It seems to work correctly !

Hold my beer and watch this

One I have acquire confidence in my scenario and I want it to trigger some bans, we can simply add :

type: leaky
debug: true
name: me/my-cool-scenario
description: "detect cool stuff"
filter: "evt.Meta.log_type == 'iptables_drop' && evt.Meta.service == 'tcp'"
groupby: evt.Meta.source_ip
distinct: evt.Parsed.dst_port
capacity: 15
leakspeed: 5s
blackhole: 1m
labels:
  type: scan
  service: tcp
  remediation: true
  scope: ip

Adding remediation: true into the labels tells {{crowdsec.name}} that we should write a ban for the IP when the scenario is triggered !

Let's try :

  • I copied the yaml file to a production system (/etc/crowdsec/crowdsec/scenarios/mytest.yaml)
  • I restart {{crowdsec.name}} (systemctl restart crowdsec)

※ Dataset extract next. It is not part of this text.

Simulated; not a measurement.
{"formula": "Li2SrOs2O7", "space_group": "I4/mmm", "property": "Mössbauer parameters", "of": {"nucleus": "189Os"}, "method": {"name": "r²SCAN", "program": "dft", "known_error": "In our tests its isomer shifts missed 5 measured ones by 0.18 mm/s on average, of a range of 5.3."}, "notes": ["The parameters are for atoms at rest. They are calculated with harder PAW data than usual. Velocities are for the γ ray of 36.2 keV. The coupling is eQVzz, for the ground level's tabulated quadrupole moment Q of +860 mb (Stone, IAEA, INDC(NDS)-0833, 2021).", "The hyperfine field rests on the calculated magnetic order, leaves out its orbital and dipolar parts, which can be as large, and isn't given as a value. It has hardly been tested at this nucleus, and may be several times off.", "The isomer shift is against a source of ¹⁸⁹Ir, from the density at the nucleus by a straight line that is fitted to the measured shifts of 5 sites. So few sites, none of them in an alloy, make the known error itself unsure, and three of them are complex ions, which we calculated in salts of our own choice. We haven't compared this nucleus's calculated couplings with measured ones.", "Spin–orbit coupling is left out, which can move the gradients at and beside Os. In our tests it moved some heavy elements' by next to nothing, and Bi's in Bi₂Se₃ by over half.", "The gradients are those of the magnetic state, whose order, uneven filling of the orbitals or slight distortion can give a site a gradient or an asymmetry that the structure's symmetry forbids.", "The gradient at Os depends on how its open d shell is filled, which spin–orbit coupling, left out here, can change. In our tests on four salts of Fe with nearly degenerate d orbitals, the splittings were mostly 1.6 to 3 times too large.", "The remaining notes are on the crystal's structure and ground state.", "With spin–orbit coupling a gap in r²SCAN is usually too narrow, so it needn't be nearer the real one than the gap without.", "The magnetic orders were compared without spin–orbit coupling, which is strong on Os, and can change which is lowest.", "r²SCAN can choose the wrong magnetic order, or give one to a crystal that really has none."], "caution": "The crystal's structure or ground state is in some doubt; see the notes after the results.", "values": {"sites": {"Os": {"isomer_shift_mm_per_s": 0.09, "contact_hyperfine_field_T": null}}}, "structure": {"cell": {"a": 3.859, "c": 17.935}, "sites": [["Li", "4d", 0, 0.5, 0.25], ["Sr", "2a", 0, 0, 0], ["Os", "4e", 0, 0, 0.3856], ["O", "2b", 0, 0, 0.5], ["O", "4e", 0, 0, 0.281], ["O", "8g", 0, 0.5, 0.108]], "relaxed_in": "r²SCAN", "starting_structure": "a calculated one, made by putting other elements into a structure from the Materials Project or the Crystallography Open Database and relaxing it with the learned potential PET-OMat"}, "ground_state": {"method": "r²SCAN", "program": "dft", "energy_above_hull_meV_per_atom": 32, "magnetic_order": "antiferromagnetic"}, "notes_on_the_results": {"notes": ["At Os the calculation gives a contact hyperfine field of size 95.4 T.", "By Löwdin's projections, Os's d orbitals hold 5.77 electrons, and dxy + dx²−y² − (dxz + dyz)/2 − dz² is −0.07, with z along the axis of Vzz. These counts move charge from anions to cations, so they compare only between sites with like neighbours, and to about 0.03 electron. A positive imbalance makes Vzz more positive, but uneven p orbitals, which aren't counted, often outweigh it.", "The remaining notes are on the crystal's structure and ground state.", "Without a U, the gap in r²SCAN of a compound with moments on an open d shell can be several times too narrow."]}, "run_times": {"this_property": ["r²SCAN single point with electric field gradients (24 atoms, 189 k-points, spin-polarised, 800 eV cutoff): 52 s on 16 vCPUs (Intel Xeon).", "r²SCAN single point (24 atoms, 189 k-points, spin-polarised): 31 s on 16 vCPUs (Intel Xeon).", "Together these used 22 vCPU-minutes."]}}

Let's check if it seems correctly enabled :

$ {{cli.bin}} list
...
INFO[0000] SCENARIOS:                                   
----------------------------------------------------------------------------------------------------------------------------------
 NAME                                  📦 STATUS          VERSION  LOCAL PATH                                                     
----------------------------------------------------------------------------------------------------------------------------------
...
 mytest.yaml                           🚫  enabled,local           /etc/crowdsec/config/scenarios/mytest.yaml                 
...

Let's launch (from an external machine, as {{crowdsec.name}} ignores events from private IPs by default) a real port-scan with a good old nmap :

sudo nmap -sS xx.xx.xx.xx

and on our server :

$ tail -f /var/log/crowdsec.log 
...
time="12-05-2020 12:31:43" level=warning msg="xx.xx.16.6 triggered a 4h0m0s ip ban remediation for [me/my-cool-scenario]" bucket_id=wispy-breeze event_time="2020-05-12 12:31:43.953498645 +0200 CEST m=+64.533521568" scenario=me/my-cool-scenario source_ip=xx.xx.16.6
...
^C
$ {{cli.bin}}  ban list
INFO[0000] backend plugin 'sqlite' loaded               
8 local decisions:
+--------+-----------------+----------------------+------+--------+---------+--------------------------+--------+------------+
| SOURCE |       IP        |        REASON        | BANS | ACTION | COUNTRY |            AS            | EVENTS | EXPIRATION |
+--------+-----------------+----------------------+------+--------+---------+--------------------------+--------+------------+
| local  | xx.xx.xx.xx     | me/my-cool-scenario  |    4 | ban    | FR      | 21502 SFR SA             |     79 | 3h58m27s   |
...

It worked !!!